There are errors of continuity. Books didn't break the rules in the rugby game. He says it, Douglas says it. And then a couple of chapters later, "he had blatantly broken the rules…".

There are errors, or what look like errors, of scene. How the heck do you throw a tray at someone who's facing you and hit them in the elbow? Or punch someone who's facing you in the kidney?

Dr Sound keeps giving the main characters days off every time something disturbing happens. Another anachronism? A present-day employer would do that, but would a 19th-century one?

Likewise, the duke and the doctor addressing each other by their first names? What?

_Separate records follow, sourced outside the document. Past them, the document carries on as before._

Crystal, System, Functional, Remark, Result
interstitial O in amorphous In-Ga-Zn oxide (In:Ga:Zn = 2:3:1), "at a site where it rests at charge 0 as a peroxide ion, with O bonded to Ga at 1.91 Å, In at 2.13 Å, and O bonded to Zn at 2.05 Å, In at 2.25 Å, In at 2.62 Å", DD-PBE0, "a learned potential made the glass; not checked against measurements, and a related check on crystals missed; a single hole may be bound too weakly; one site in one model", (0/1-) CTL below the CBM 1.14 eV; (1-/2-) CTL below the CBM 1.80 eV; (0/1-) CTL above the VBM 2.41 eV; (1-/2-) CTL above the VBM 1.74 eV
oxygen interstitial (O_i) in a-In-Ga-Zn-O with In:Ga:Zn = 1:3:6, "at a site where it rests at charge 0 as a peroxide ion, with O bonded to Ga at 1.93 Å, Ga at 1.95 Å, and O bonded to Zn at 1.97 Å, Zn at 2.05 Å", HISS, "a learned potential made the glass; not checked against measurements, and a related check on crystals missed; one site in one model", (0/2-) CTL below the CBM 1.66 eV; (0/2-) CTL above the VBM 2.11 eV
F on O's site in amorphous In-Zn oxide (In:Zn = 1:1), "at an O site originally bonded to Zn at 1.86 Å, Zn at 1.88 Å, In at 2.07 Å", HSE06 (relaxed in HSE06), a learned potential made the glass; not checked against measurements; one site in one model, (1+/1-) CTL below the CBM -0.58 eV
interstitial O in amorphous Ga-Zn oxide (Ga:Zn = 1:5), "at a site where it rests at charge 0 as a peroxide ion, with O bonded to Ga at 1.94 Å, Zn at 2.05 Å, Zn at 2.23 Å, and O bonded to Zn at 1.97 Å, Zn at 2.14 Å", DD-PBE0, "a learned potential made the glass; not checked against measurements, and a related check on crystals missed; a single hole may be bound too weakly; one site in one model; a lower form of another sort isn't counted", (0/1-) CTL below the CBM 1.25 eV; (1-/2-) CTL below the CBM 1.87 eV; (0/1-) CTL above the VBM 2.34 eV; (1-/2-) CTL above the VBM 1.72 eV
nitrogen substituting for oxygen in amorphous InGaZnO4 with a low density of 5.24 g/cm³, "O site with Ga–O = 1.82 Å, Zn–O = 1.90 Å and In–O = 2.11 Å before defect formation", HSE06, "a learned potential made the glass; not checked against measurements, and a related check on crystals missed; a single hole may be bound too weakly; one site in one model", (1+/0) CTL below the CBM 1.56 eV; (1+/0) CTL above the VBM 1.10 eV
"nitrogen incorporated in place of oxygen in an amorphous oxide of In, Ga and Zn in the atomic ratio 3:1:1", "on a threefold-coordinated O site with In neighbors at 2.06, 2.06 and 2.17 Å in the pristine host", HISS, "a learned potential made the glass; not checked against measurements, and a related check on crystals missed; one site in one model", (1+/1-) CTL below the CBM 0.94 eV; (1+/1-) CTL above the VBM 2.18 eV
interstitial O in amorphous In-Ga oxide (In:Ga = 1:1), "at a site where it rests at charge 0 as a peroxide ion, with O bonded to Ga at 1.97 Å, In at 2.23 Å, In at 2.53 Å, and O bonded to Ga at 1.85 Å, In at 2.34 Å", HSE06 (relaxed in HSE06), "a learned potential made the glass; not checked against measurements, and a related check on crystals missed; the RPA puts such levels lower in energy; one site in one model", (0/2-) CTL below the CBM 1.16 eV
intact O2 molecule in the interstitial space of amorphous In–Ga–Zn oxide (In/Ga/Zn = 5/1/6), "cavity-adjacent position occupied in the 0 charge state by spin-triplet O2, both O atoms uncoordinated by metal", HISS, "a learned potential made the glass; not checked against measurements, and a related check on crystals missed; one site in one model", (0/2-) CTL below the CBM 0.66 eV; (0/1-) CTL below the CBM 1.22 eV; (1-/2-) CTL below the CBM 0.09 eV
interstitially incorporated O2 molecule in amorphous indium-gallium oxide (In:Ga molar ratio of 3:1), "void-adjacent site, q = 0 geometry: triplet O2, d(O–In) = 2.64 Å, no metal bond on the second O", HISS, "a learned potential made the glass; not checked against measurements, and a related check on crystals missed; one site in one model", (0/2-) CTL below the CBM 0.79 eV; (0/1-) CTL below the CBM 1.03 eV; (1-/2-) CTL below the CBM 0.56 eV
interstitial O in amorphous In-Ga oxide (In:Ga = 2:1), "at a site where it rests at charge 0 as a peroxide ion, with O bonded to Ga at 2.14 Å, In at 2.24 Å, In at 2.44 Å, and O bonded to Ga at 2.05 Å, In at 2.23 Å, In at 2.40 Å, In at 2.63 Å", DD-PBE0, "a learned potential made the glass; not checked against measurements, and a related check on crystals missed; a single hole may be bound too weakly; one site in one model", (0/1-) CTL below the CBM 1.26 eV; (1-/2-) CTL below the CBM 1.84 eV; (0/1-) CTL above the VBM 2.04 eV; (1-/2-) CTL above the VBM 1.45 eV
"oxygen vacancy in amorphous mixed In–Zn oxide, metal ratio In:Zn = 1:2", "number of atoms: 156, sample index: 4", HISS, a learned potential made the glass; not checked against measurements, "energy of the conduction band minimum relative to the (+2/0) transition level, between each charge state's most favourable site -0.29 eV"
N dopant at the O site of amorphous In-Zn-O with cation ratio In:Zn = 1:3, "O site, d(O–Zn) = 1.97, 1.99, 2.06 Å and d(O–In) = 2.22 Å in the defect-free cell", HSE06, "a learned potential made the glass; not checked against measurements, and a related check on crystals missed; a single hole may be bound too weakly; one site in one model", (1+/0) CTL below the CBM 0.63 eV; (0/1-) CTL below the CBM 0.87 eV; (1+/0) CTL above the VBM 1.51 eV; (0/1-) CTL above the VBM 1.27 eV
oxygen interstitial (O_i) in a-In-Ga-Zn-O with In:Ga:Zn = 1:4:1, "O_a–O_b peroxo species when q = 0, r(O_a–Ga) = 1.90 Å, r(O_a–Zn) = 2.00 Å, r(O_b–Ga) = 2.00, 2.18 Å", DD-PBE0, "a learned potential made the glass; not checked against measurements, and a related check on crystals missed; one site in one model", (0/2-) CTL below the CBM 2.26 eV; (0/2-) CTL above the VBM 1.88 eV
self-trapped holes (a peroxide at charge +2) in amorphous In-Ga-Zn oxide (In:Ga:Zn = 2:1:3), mean over sites at the top of the valence band, HSE06, "a learned potential made the glass; not checked against measurements, and a related check on crystals missed", (2+/0) CTL below the CBM 1.43 eV; (2+/0) CTL above the VBM 0.78 eV
F occupying the oxygen site in a-Ga2O3, "on a threefold-coordinated O site with Ga neighbors at 1.86, 1.86 and 1.89 Å in the pristine host", HSE06 (relaxed in HSE06), a learned potential made the glass; not checked against measurements; one site in one model; may include the glass's own relaxation, (1+/1-) CTL below the CBM 0.07 eV
interstitial O in amorphous Ga-Zn oxide (Ga:Zn = 1:2), "at a site where it rests at charge 0 as a peroxide ion, with O bonded to Ga at 1.89 Å, Zn at 1.98 Å, and O bonded to Zn at 1.96 Å, Zn at 1.98 Å", HSE06 (relaxed in HSE06), "a learned potential made the glass; not checked against measurements, and a related check on crystals missed; one site in one model", (0/1-) CTL below the CBM 1.19 eV; (1-/2-) CTL below the CBM 1.49 eV; (0/2-) CTL above the VBM 1.61 eV; (0/1-) CTL above the VBM 1.75 eV; (1-/2-) CTL above the VBM 1.46 eV
oxygen interstitial (O_i) in a-In-Ga-Zn-O with In:Ga:Zn = 10:1:1, "where, in charge state 0, a peroxide bond joins an O lying 2.23 and 2.25 Å from two In atoms to an O lying 1.97 Å from Zn and 2.26 and 2.41 Å from two In atoms", DD-PBE0, "a learned potential made the glass; not checked against measurements, and a related check on crystals missed; a single hole may be bound too weakly; one site in one model", (0/1-) CTL below the CBM 0.45 eV; (1-/2-) CTL below the CBM 0.91 eV; (0/1-) CTL above the VBM 2.31 eV; (1-/2-) CTL above the VBM 1.85 eV
oxygen interstitial (O_i) in a-In-Ga-Zn-O with In:Ga:Zn = 1:3:2, "at a site where it rests at charge 0 as a peroxide ion, with O bonded to Ga at 1.88 Å, Zn at 2.08 Å, and O bonded to Ga at 1.84 Å", HSE06, "a learned potential made the glass; not checked against measurements, and a related check on crystals missed; the RPA puts such levels lower in energy; one site in one model", (0/2-) CTL below the CBM 1.31 eV
substitutional CH3 on the N site in a freestanding h-BN monolayer, -, r2SCAN+rVV10, one charge is never the lowest in HSE06 (negative U); the conduction band edge is a weakly bound state; such values missed their lab check, (1-/2-) CTL below the CBM 0.45 eV
"chlorine incorporated in place of oxygen in an amorphous oxide of In, Ga and Zn in the atomic ratio 3:2:1", "O site coordinated by one Ga (1.88 Å), one Zn (1.98 Å) and two In (2.36, 2.58 Å) in the pristine host", HSE06, a learned potential made the glass; not checked against measurements; one site in one model; includes a lasting rearrangement of the glass, (1+/1-) CTL below the CBM -0.81 eV
N dopant at the O site of amorphous In-Zn-O with cation ratio In:Zn = 1:5, "O site, d(O–Zn) = 1.96, 1.98, 2.00 Å and d(O–In) = 2.23 Å in the defect-free cell", r2SCAN, "a learned potential made the glass; not checked against measurements, and a related check on crystals missed; a single hole may be bound too weakly; one site in one model; the holes would rather be in the valence band", (1+/0) CTL below the CBM 0.87 eV; (1+/0) CTL above the VBM -0.01 eV
O_i in a-In-Ga-O (In:Ga = 1:5), "at a site where it relaxes in charge state 0 to a peroxide ion, with O–Ga bonds of 1.99 and 2.07 Å on one O and 1.88 and 2.34 Å on the other", r2SCAN, "a learned potential made the glass; not checked against measurements, and a related check on crystals missed; a single hole may be bound too weakly; one site in one model; a lower form of another sort isn't counted", (0/1-) CTL below the CBM 1.67 eV; (1-/2-) CTL below the CBM 1.83 eV; (0/1-) CTL above the VBM 0.34 eV; (1-/2-) CTL above the VBM 0.19 eV
hydrogen interstitial (H_i) in a-In-Ga-Zn-O with In:Ga:Zn = 1:1:2, "number of atoms: 162, sample index: 8", r2SCAN, a learned potential made the glass; not checked against measurements; the RPA puts such levels lower in energy; the trap may ionise in a larger cell, "energy of the conduction band minimum relative to the (+1/-1) transition level, between each charge state's most favourable site -0.50 eV"
"V_O defect in amorphous In-Ga-Zn oxide, In/Ga/Zn = 2/1/1", "average of 4 sites, O surrounded by 1 In + 2 Ga", HSE06, "a learned potential made the glass; not checked against measurements; the RPA puts such levels lower in energy; some of its traps are shallow in r2SCAN, and may ionise in a larger cell", "(2+/0) CTL below the CBM -0.34 eV; +2/0 defect level depth below the conduction band edge (positive = below EC), after any hop to a lower-energy site in each charge state -0.38 eV; (+2/0) level depth below EC, both charge states fixed at one site -0.12 eV"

Unlike the first book, where it felt severely forced to me, the attraction between Books and Braun seems much more natural here. But there's another forced-seeming attraction: The assassin is attracted to her heavily cyborged Maestro at the end of a chapter in which she continually complains to herself how high-handed he is and how he treats her with no respect. And then nothing more ever comes of it.

So, still a great many flaws. On the macro level, though, the book I thought improved a lot on its predecessor. I've noticed that Phillipa Ballantine has a tendency to leap straight into the cruelty, mayhem and death without waiting to establish empathy (which is why I've so seldom finished her books), and she's much more restrained this time. There's even a brief moment, admittedly after someone dies and not before, where we're told (though not shown) how devastating that was to her family left behind. This is progress. There aren't nearly so many innocents slaughtered this time, and the villain isn't as over-the-top.

The main action still comes later than I would prefer, but there are bits of action scattered through the earlier part of the book. A book like this cries out to have lots of action scenes, to race from one to another (a tried-and-tested way to distract readers from flaws, incidentally), and we don't get that.

All in all, The Janus Affair earned its third star, and I'd like to hope that with hard work and attention to detail the next one could make it to four.